### EXERCISE DETAILS
Reproduce the opening lines of the records exactly, please, stopping after the line that contains "Task: estimate the DFT-r2SCAN result for tavorite".

### RECORDS FOR PROCESSING
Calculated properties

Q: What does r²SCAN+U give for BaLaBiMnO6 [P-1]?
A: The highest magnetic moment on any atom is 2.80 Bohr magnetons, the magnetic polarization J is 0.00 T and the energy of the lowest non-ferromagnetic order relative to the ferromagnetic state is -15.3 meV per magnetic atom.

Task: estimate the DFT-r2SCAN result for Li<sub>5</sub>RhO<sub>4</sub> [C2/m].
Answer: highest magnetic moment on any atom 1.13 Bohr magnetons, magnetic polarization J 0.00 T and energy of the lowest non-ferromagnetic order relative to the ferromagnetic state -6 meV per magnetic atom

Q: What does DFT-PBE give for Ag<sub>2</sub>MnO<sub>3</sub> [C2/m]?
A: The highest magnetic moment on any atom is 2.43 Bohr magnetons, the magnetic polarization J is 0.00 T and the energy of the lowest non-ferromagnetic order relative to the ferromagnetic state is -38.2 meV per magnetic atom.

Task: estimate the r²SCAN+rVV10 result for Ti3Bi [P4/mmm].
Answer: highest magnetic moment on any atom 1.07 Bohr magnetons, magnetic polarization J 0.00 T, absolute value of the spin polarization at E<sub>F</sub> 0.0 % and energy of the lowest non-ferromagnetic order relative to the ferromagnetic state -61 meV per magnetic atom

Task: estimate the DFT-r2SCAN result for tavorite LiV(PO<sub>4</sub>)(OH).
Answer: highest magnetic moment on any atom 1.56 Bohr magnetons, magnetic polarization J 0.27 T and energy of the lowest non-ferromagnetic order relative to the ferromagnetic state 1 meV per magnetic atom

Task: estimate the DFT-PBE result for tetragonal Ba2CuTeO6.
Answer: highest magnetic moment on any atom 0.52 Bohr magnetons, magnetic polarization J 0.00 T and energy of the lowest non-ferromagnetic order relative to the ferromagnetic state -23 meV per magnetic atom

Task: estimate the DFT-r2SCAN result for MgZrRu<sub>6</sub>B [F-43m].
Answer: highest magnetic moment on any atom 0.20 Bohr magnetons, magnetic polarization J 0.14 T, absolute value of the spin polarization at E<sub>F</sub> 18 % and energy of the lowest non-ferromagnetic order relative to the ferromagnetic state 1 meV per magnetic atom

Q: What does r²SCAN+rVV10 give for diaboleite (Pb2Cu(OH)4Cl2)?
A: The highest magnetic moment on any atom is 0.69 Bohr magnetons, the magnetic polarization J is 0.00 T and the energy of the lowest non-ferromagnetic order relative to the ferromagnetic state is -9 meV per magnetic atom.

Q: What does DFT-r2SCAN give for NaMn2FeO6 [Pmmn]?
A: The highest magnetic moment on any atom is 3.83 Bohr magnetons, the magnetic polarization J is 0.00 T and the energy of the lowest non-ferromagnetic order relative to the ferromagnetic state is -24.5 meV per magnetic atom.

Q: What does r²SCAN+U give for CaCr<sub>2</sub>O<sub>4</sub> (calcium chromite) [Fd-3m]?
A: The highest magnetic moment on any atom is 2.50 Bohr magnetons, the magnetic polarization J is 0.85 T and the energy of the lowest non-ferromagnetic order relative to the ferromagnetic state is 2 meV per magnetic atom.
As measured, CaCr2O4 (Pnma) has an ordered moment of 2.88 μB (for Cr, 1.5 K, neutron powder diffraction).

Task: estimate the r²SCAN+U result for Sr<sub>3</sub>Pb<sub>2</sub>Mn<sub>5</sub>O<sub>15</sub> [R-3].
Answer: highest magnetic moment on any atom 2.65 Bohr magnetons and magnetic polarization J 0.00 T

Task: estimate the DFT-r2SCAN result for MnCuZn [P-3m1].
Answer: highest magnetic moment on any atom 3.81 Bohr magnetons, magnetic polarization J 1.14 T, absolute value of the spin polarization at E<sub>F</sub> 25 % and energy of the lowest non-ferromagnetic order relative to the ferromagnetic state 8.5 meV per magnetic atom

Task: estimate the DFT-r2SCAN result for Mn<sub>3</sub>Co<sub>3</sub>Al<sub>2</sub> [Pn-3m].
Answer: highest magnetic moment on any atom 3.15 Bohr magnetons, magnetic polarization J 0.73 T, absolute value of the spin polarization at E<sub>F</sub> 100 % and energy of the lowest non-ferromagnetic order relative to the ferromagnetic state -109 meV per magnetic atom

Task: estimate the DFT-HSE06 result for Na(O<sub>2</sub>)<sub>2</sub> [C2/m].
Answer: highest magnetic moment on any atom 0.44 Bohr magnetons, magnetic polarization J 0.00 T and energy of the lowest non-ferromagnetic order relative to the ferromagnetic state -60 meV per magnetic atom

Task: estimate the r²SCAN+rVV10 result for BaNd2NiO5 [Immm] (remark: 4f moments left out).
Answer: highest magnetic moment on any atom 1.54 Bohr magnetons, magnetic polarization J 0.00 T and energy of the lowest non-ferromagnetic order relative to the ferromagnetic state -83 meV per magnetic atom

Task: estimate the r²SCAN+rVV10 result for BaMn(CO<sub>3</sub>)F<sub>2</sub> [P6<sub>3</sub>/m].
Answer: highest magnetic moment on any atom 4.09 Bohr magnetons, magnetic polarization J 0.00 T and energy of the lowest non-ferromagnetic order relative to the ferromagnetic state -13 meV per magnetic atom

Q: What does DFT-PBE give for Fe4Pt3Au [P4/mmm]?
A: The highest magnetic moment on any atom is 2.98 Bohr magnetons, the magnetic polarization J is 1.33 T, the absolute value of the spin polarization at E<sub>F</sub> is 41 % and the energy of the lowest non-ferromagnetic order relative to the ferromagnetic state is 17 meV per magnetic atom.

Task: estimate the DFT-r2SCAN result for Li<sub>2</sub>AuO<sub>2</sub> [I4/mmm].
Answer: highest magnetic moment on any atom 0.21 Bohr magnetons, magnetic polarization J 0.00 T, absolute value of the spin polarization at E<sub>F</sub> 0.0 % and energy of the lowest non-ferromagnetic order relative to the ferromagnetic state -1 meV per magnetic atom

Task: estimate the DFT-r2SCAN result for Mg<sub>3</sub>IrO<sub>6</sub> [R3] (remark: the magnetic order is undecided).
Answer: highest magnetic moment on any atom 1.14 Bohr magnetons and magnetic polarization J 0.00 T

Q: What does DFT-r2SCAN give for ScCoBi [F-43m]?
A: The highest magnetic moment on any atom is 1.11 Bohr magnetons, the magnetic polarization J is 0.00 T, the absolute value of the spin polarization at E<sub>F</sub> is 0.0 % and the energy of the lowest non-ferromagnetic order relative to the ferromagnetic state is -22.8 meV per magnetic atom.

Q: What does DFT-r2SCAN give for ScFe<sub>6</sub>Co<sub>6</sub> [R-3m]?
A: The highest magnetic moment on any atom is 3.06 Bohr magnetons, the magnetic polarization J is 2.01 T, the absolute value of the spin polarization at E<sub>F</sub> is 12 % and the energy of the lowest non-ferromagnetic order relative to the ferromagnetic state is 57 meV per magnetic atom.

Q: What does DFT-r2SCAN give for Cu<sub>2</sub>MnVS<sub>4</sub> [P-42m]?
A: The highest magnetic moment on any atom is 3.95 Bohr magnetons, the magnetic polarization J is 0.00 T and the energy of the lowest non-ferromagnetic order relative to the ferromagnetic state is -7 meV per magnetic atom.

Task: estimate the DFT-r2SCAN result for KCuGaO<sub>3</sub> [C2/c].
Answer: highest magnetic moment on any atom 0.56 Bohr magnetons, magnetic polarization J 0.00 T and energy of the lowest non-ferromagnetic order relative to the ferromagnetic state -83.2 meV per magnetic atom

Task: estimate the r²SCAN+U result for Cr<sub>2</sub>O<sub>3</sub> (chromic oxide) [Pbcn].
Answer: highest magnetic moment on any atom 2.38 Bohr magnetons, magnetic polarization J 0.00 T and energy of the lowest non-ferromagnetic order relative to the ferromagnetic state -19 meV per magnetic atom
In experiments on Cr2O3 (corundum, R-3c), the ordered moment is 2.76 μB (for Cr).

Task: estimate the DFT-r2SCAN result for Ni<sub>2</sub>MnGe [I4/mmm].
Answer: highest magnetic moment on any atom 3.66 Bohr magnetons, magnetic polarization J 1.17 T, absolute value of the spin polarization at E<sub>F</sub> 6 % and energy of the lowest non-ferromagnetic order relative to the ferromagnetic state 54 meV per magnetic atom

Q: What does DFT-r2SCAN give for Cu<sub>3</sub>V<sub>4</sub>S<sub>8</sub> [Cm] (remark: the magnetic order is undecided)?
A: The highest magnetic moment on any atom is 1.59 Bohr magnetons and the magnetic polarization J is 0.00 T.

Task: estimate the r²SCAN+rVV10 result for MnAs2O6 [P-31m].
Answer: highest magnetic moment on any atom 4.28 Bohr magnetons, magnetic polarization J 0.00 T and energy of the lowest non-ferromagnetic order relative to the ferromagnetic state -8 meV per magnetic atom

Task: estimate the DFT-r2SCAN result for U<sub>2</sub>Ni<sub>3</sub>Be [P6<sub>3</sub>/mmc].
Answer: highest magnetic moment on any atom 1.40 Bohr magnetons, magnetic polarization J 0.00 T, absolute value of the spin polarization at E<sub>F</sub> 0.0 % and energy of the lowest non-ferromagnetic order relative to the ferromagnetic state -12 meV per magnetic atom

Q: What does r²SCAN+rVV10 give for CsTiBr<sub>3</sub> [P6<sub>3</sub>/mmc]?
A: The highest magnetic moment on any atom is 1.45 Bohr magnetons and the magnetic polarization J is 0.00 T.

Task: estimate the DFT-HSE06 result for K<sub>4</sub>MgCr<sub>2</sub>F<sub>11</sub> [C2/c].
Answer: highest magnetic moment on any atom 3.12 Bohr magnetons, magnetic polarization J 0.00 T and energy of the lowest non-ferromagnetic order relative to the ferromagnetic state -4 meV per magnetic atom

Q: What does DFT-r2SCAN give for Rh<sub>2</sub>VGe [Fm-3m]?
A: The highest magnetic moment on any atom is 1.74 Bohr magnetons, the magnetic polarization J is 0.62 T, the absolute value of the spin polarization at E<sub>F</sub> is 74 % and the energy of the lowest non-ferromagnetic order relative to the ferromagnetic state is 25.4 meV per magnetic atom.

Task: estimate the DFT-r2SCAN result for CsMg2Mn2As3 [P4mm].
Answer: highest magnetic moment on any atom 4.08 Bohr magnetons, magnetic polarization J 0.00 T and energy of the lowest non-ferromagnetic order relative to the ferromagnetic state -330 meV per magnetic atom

### EXERCISE OUTPUT
Calculated properties

Q: What does r²SCAN+U give for BaLaBiMnO6 [P-1]?
A: The highest magnetic moment on any atom is 2.80 Bohr magnetons, the magnetic polarization J is 0.00 T and the energy of the lowest non-ferromagnetic order relative to the ferromagnetic state is -15.3 meV per magnetic atom.

Task: estimate the DFT-r2SCAN result for Li<sub>5</sub>RhO<sub>4</sub> [C2/m].
Answer: highest magnetic moment on any atom 1.13 Bohr magnetons, magnetic polarization J 0.00 T and energy of the lowest non-ferromagnetic order relative to the ferromagnetic state -6 meV per magnetic atom

Q: What does DFT-PBE give for Ag<sub>2</sub>MnO<sub>3</sub> [C2/m]?
A: The highest magnetic moment on any atom is 2.43 Bohr magnetons, the magnetic polarization J is 0.00 T and the energy of the lowest non-ferromagnetic order relative to the ferromagnetic state is -38.2 meV per magnetic atom.

Task: estimate the r²SCAN+rVV10 result for Ti3Bi [P4/mmm].
Answer: highest magnetic moment on any atom 1.07 Bohr magnetons, magnetic polarization J 0.00 T, absolute value of the spin polarization at E<sub>F</sub> 0.0 % and energy of the lowest non-ferromagnetic order relative to the ferromagnetic state -61 meV per magnetic atom

Task: estimate the DFT-r2SCAN result for tavorite LiV(PO<sub>4</sub>)(OH).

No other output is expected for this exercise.